Quick book picks for February

Escape the bleakness of February with some new books. Many of my choices are tackling some hard-hitting subjects in varied and interesting ways. Titles link to full reviews as usual.

  • The House of Impossible Beauties by Joseph Cassara – A raw novel about LGBT life in NYC from the 1970s to the 1990s that weaves together characters whilst placing them firmly in real LGBT history (a good pick for February being UK LGBT History Month).
  • The Hoarder by Jess Kidd – The story of a woman who works as a carer for an eccentric old man and is drawn into the mystery surrounding him in his weird house.
  • Restless Souls by Dan Sheehan – A road trip tragicomedy about friends dealing with PTSD, war, and traumatic childhood events, which often feels like a specific kind of indie film.
  • Home by Amanda Berriman – This novel about the housing crisis and sexual assault told from the point of view of a four-year-old is a tough but also sweet look at life using a distinctive voice.
  • Eat Up by Ruby Tandoh – A quirky book about food and eating, with a style that won’t suit everyone but will appeal to Tandoh’s many Twitter fans.

The House of Impossible Beauties by Joseph Cassara

The House of Impossible Beauties is a moving and raw novel about gay and trans life in New York City in the late 1970s to the early 90s.

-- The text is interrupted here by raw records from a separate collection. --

Calculated properties

Crystal & Space group & Case & Functional & Remark & Result \\
\hline
Cd2GeSe4 & Fmm2, orthorhombic & - & r2SCAN meta-GGA & - & computed E_gap 1.76 eV \\
BaSr & P-3m1, trigonal & - & MS0 & - & computed E_gap 0.00 eV \\
hafnium diboride (HfB2) & P-3m1, trigonal & sulfur at the boron position (S_B), substitution level 1/36 & DFT (PBEsol) & - & electronic density of states near the Fermi level (within about 0.4 eV) 0.171 states/eV per atom \\
TiRu2Ni2Al3 & Amm2, orthorhombic & cobalt at the ruthenium position (Co_Ru), Co doping level: 12.5% & r2SCAN+rVV10 & - & electronic density of states near the Fermi level (within about 0.4 eV) 0.450 states/eV per atom \\
In3Ga5TeSe7 & P3m1 & Hg substituting for Ga (site 3 of 5), 1 in 15 & DFT-LDA & doubtful & total magnetization of the cell 0.000 Bohr magnetons; largest single-site spin moment (m_max) 0.000 Bohr magnetons \\
CsCl-type VRu & - & copper at the vanadium position (Cu_V), substitution level 1/16 & DFT (PBEsol) & - & electronic density of states near the Fermi level (within about 0.4 eV) 1.291 states/eV per atom \\
Tl2PdHgCl6 & C2/m, monoclinic & (010) face, 10.2 Å thick & DFT-LDA & - & EA 5.00 eV \\
CsScCdBr6 & P312 & (11-20) surface, 3.5 Å film & DFT (PBEsol) & - & average nearest-neighbor distance 2.600 Å; film thickness (nucleus to nucleus) 3.687 Å; minimum interatomic distance 2.459 Å \\
LaPdPb & P-62m, hexagonal & - & DFT (PBEsol) & - & formation energy per atom -0.78 eV/atom \\
Ti2FeIr2PdZn2 & P-4m2 & - & BLYP & - & electronic density of states near the Fermi level (within about 0.4 eV) 0.340 states/eV per atom \\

It follows Angel, Venus, Daniel, and Juanito in the underground ball scene of Harlem as they come together and form the city’s first all-Latino house. The AIDS crisis, sex work, rejection, love, drugs, and a lot more feature in this novel that blends real life locations and characters inspired by elements of real people with fictional stories that are full of heart and fight for life.

Cassara moves between characters’ narratives to weave their personal tales and histories together before they even meet, in a way that does well to keep the reader invested in all of the main characters, who are flawed and desperate in the city and have all fled from something. The novel is about resilience and love—finding a new family as well as sex and romance—but also highlights how these cannot always protect people from the harsher sides of life. The ending of the book is quite heartbreaking, though the way it is written makes it seem part of life too.

The House of Impossible Beauties blends important LGBT history with moving and vibrant characters to show the ups and downs of life, particularly for its two central characters from the start, both trans women with complicated families who look for new kinds of family. The book isn’t a particularly happy read, but it gives a real sense of the city and the trans and gay culture that underpins it.